▶ ACTIVITY
A faithful, word-for-word transcription of all the data is what is needed.

▶ DATA PROVIDED
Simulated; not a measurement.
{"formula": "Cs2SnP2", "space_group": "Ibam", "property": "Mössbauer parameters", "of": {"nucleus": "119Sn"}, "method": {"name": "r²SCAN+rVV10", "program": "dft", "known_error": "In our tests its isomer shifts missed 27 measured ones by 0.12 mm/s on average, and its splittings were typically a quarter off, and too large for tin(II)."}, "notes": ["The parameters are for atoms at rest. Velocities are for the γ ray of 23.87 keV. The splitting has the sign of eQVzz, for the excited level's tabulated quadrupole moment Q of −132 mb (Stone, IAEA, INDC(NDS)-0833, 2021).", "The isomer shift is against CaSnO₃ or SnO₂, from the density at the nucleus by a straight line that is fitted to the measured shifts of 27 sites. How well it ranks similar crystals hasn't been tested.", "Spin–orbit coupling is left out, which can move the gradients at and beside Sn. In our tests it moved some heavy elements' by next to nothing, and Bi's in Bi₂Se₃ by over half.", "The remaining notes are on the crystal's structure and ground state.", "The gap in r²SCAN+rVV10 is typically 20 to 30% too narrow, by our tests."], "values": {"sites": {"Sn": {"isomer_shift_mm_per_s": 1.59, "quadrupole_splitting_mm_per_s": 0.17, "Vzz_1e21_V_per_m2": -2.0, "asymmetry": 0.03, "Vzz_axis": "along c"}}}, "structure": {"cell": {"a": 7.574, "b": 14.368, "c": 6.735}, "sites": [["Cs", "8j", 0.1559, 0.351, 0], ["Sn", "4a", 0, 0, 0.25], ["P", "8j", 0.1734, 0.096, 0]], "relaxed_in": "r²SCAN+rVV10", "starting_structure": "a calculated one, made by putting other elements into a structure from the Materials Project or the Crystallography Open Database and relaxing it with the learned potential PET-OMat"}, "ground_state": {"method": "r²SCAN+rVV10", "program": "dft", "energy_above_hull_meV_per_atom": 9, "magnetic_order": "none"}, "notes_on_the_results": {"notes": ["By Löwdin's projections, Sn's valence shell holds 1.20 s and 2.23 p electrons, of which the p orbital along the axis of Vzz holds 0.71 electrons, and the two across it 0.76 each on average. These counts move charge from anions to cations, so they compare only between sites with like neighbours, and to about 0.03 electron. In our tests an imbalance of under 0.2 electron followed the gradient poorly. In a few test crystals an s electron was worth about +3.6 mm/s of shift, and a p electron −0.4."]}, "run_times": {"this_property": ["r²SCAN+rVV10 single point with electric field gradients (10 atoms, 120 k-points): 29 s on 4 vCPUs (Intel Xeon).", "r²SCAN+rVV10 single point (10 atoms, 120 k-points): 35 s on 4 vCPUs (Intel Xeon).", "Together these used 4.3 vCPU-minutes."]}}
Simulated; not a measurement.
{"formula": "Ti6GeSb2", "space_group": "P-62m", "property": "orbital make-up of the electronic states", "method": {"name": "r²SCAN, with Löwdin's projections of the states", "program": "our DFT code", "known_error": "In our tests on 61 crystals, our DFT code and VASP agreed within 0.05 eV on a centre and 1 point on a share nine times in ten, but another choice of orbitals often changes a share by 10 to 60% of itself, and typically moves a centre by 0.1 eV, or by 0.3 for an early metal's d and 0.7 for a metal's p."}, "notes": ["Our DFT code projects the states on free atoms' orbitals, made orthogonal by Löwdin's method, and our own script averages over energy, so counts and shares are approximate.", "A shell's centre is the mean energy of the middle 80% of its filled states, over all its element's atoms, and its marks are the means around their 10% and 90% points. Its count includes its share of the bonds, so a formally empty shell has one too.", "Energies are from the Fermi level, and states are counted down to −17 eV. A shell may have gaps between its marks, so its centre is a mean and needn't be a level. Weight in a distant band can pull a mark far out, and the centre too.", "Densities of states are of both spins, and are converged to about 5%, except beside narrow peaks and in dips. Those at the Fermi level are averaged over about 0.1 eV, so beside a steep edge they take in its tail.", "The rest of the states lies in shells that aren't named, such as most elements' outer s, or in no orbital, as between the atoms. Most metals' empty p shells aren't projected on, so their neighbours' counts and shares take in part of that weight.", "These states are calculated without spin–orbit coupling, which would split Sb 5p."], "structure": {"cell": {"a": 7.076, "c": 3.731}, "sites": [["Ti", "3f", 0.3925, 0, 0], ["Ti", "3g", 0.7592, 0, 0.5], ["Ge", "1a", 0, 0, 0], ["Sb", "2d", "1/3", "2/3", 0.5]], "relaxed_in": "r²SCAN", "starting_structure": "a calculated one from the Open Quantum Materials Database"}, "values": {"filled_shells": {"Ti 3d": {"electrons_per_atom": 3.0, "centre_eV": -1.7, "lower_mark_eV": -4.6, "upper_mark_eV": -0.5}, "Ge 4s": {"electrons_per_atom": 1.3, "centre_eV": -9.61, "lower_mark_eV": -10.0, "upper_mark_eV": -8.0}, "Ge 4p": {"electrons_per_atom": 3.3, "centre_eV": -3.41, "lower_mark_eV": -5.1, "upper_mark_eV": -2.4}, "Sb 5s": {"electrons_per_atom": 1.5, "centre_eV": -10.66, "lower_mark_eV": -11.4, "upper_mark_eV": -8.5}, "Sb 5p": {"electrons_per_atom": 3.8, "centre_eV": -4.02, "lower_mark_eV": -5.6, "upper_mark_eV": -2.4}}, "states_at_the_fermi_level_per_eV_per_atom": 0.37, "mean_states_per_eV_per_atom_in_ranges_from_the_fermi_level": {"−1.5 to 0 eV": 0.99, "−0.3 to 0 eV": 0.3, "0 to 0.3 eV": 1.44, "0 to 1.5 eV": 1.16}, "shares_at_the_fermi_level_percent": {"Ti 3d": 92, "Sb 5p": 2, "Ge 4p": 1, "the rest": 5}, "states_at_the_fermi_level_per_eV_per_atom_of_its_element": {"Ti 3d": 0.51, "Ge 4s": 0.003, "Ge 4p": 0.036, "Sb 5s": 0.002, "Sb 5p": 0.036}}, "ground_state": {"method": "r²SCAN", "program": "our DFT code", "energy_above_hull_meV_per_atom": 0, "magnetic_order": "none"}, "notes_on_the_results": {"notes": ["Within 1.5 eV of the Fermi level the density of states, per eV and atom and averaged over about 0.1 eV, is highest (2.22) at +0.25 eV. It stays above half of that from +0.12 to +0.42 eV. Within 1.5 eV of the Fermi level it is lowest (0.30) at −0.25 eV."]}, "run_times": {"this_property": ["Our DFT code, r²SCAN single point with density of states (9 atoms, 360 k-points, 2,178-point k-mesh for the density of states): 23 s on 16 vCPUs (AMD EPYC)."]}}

▶ RESULT FOR THIS EXERCISE
Simulated; not a measurement.
{"formula": "Cs2SnP2", "space_group": "Ibam", "property": "Mössbauer parameters", "of": {"nucleus": "119Sn"}, "method": {"name": "r²SCAN+rVV10", "program": "dft", "known_error": "In our tests its isomer shifts missed 27 measured ones by 0.12 mm/s on average, and its splittings were typically a quarter off, and too large for tin(II)."}, "notes": ["The parameters are for atoms at rest. Velocities are for the γ ray of 23.87 keV. The splitting has the sign of eQVzz, for the excited level's tabulated quadrupole moment Q of −132 mb (Stone, IAEA, INDC(NDS)-0833, 2021).", "The isomer shift is against CaSnO₃ or SnO₂, from the density at the nucleus by a straight line that is fitted to the measured shifts of 27 sites. How well it ranks similar crystals hasn't been tested.", "Spin–orbit coupling is left out, which can move the gradients at and beside Sn. In our tests it moved some heavy elements' by next to nothing, and Bi's in Bi₂Se₃ by over half.", "The remaining notes are on the crystal's structure and ground state.", "The gap in r²SCAN+rVV10 is typically 20 to 30% too narrow, by our tests."], "values": {"sites": {"Sn": {"isomer_shift_mm_per_s": 1.59, "quadrupole_splitting_mm_per_s": 0.17, "Vzz_1e21_V_per_m2": -2.0, "asymmetry": 0.03, "Vzz_axis": "along c"}}}, "structure": {"cell": {"a": 7.574, "b": 14.368, "c": 6.735}, "sites": [["Cs", "8j", 0.1559, 0.351, 0], ["Sn", "4a", 0, 0, 0.25], ["P", "8j", 0.1734, 0.096, 0]], "relaxed_in": "r²SCAN+rVV10", "starting_structure": "a calculated one, made by putting other elements into a structure from the Materials Project or the Crystallography Open Database and relaxing it with the learned potential PET-OMat"}, "ground_state": {"method": "r²SCAN+rVV10", "program": "dft", "energy_above_hull_meV_per_atom": 9, "magnetic_order": "none"}, "notes_on_the_results": {"notes": ["By Löwdin's projections, Sn's valence shell holds 1.20 s and 2.23 p electrons, of which the p orbital along the axis of Vzz holds 0.71 electrons, and the two across it 0.76 each on average. These counts move charge from anions to cations, so they compare only between sites with like neighbours, and to about 0.03 electron. In our tests an imbalance of under 0.2 electron followed the gradient poorly. In a few test crystals an s electron was worth about +3.6 mm/s of shift, and a p electron −0.4."]}, "run_times": {"this_property": ["r²SCAN+rVV10 single point with electric field gradients (10 atoms, 120 k-points): 29 s on 4 vCPUs (Intel Xeon).", "r²SCAN+rVV10 single point (10 atoms, 120 k-points): 35 s on 4 vCPUs (Intel Xeon).", "Together these used 4.3 vCPU-minutes."]}}
Simulated; not a measurement.
{"formula": "Ti6GeSb2", "space_group": "P-62m", "property": "orbital make-up of the electronic states", "method": {"name": "r²SCAN, with Löwdin's projections of the states", "program": "our DFT code", "known_error": "In our tests on 61 crystals, our DFT code and VASP agreed within 0.05 eV on a centre and 1 point on a share nine times in ten, but another choice of orbitals often changes a share by 10 to 60% of itself, and typically moves a centre by 0.1 eV, or by 0.3 for an early metal's d and 0.7 for a metal's p."}, "notes": ["Our DFT code projects the states on free atoms' orbitals, made orthogonal by Löwdin's method, and our own script averages over energy, so counts and shares are approximate.", "A shell's centre is the mean energy of the middle 80% of its filled states, over all its element's atoms, and its marks are the means around their 10% and 90% points. Its count includes its share of the bonds, so a formally empty shell has one too.", "Energies are from the Fermi level, and states are counted down to −17 eV. A shell may have gaps between its marks, so its centre is a mean and needn't be a level. Weight in a distant band can pull a mark far out, and the centre too.", "Densities of states are of both spins, and are converged to about 5%, except beside narrow peaks and in dips. Those at the Fermi level are averaged over about 0.1 eV, so beside a steep edge they take in its tail.", "The rest of the states lies in shells that aren't named, such as most elements' outer s, or in no orbital, as between the atoms. Most metals' empty p shells aren't projected on, so their neighbours' counts and shares take in part of that weight.", "These states are calculated without spin–orbit coupling, which would split Sb 5p."], "structure": {"cell": {"a": 7.076, "c": 3.731}, "sites": [["Ti", "3f", 0.3925, 0, 0], ["Ti", "3g", 0.7592, 0, 0.5], ["Ge", "1a", 0, 0, 0], ["Sb", "2d", "1/3", "2/3", 0.5]], "relaxed_in": "r²SCAN", "starting_structure": "a calculated one from the Open Quantum Materials Database"}, "values": {"filled_shells": {"Ti 3d": {"electrons_per_atom": 3.0, "centre_eV": -1.7, "lower_mark_eV": -4.6, "upper_mark_eV": -0.5}, "Ge 4s": {"electrons_per_atom": 1.3, "centre_eV": -9.61, "lower_mark_eV": -10.0, "upper_mark_eV": -8.0}, "Ge 4p": {"electrons_per_atom": 3.3, "centre_eV": -3.41, "lower_mark_eV": -5.1, "upper_mark_eV": -2.4}, "Sb 5s": {"electrons_per_atom": 1.5, "centre_eV": -10.66, "lower_mark_eV": -11.4, "upper_mark_eV": -8.5}, "Sb 5p": {"electrons_per_atom": 3.8, "centre_eV": -4.02, "lower_mark_eV": -5.6, "upper_mark_eV": -2.4}}, "states_at_the_fermi_level_per_eV_per_atom": 0.37, "mean_states_per_eV_per_atom_in_ranges_from_the_fermi_level": {"−1.5 to 0 eV": 0.99, "−0.3 to 0 eV": 0.3, "0 to 0.3 eV": 1.44, "0 to 1.5 eV": 1.16}, "shares_at_the_fermi_level_percent": {"Ti 3d": 92, "Sb 5p": 2, "Ge 4p": 1, "the rest": 5}, "states_at_the_fermi_level_per_eV_per_atom_of_its_element": {"Ti 3d": 0.51, "Ge 4s": 0.003, "Ge 4p": 0.036, "Sb 5s": 0.002, "Sb 5p": 0.036}}, "ground_state": {"method": "r²SCAN", "program": "our DFT code", "energy_above_hull_meV_per_atom": 0, "magnetic_order": "none"}, "notes_on_the_results": {"notes": ["Within 1.5 eV of the Fermi level the density of states, per eV and atom and averaged over about 0.1 eV, is highest (2.22) at +0.25 eV. It stays above half of that from +0.12 to +0.42 eV. Within 1.5 eV of the Fermi level it is lowest (0.30) at −0.25 eV."]}, "run_times": {"this_property": ["Our DFT code, r²SCAN single point with density of states (9 atoms, 360 k-points, 2,178-point k-mesh for the density of states): 23 s on 16 vCPUs (AMD EPYC)."]}}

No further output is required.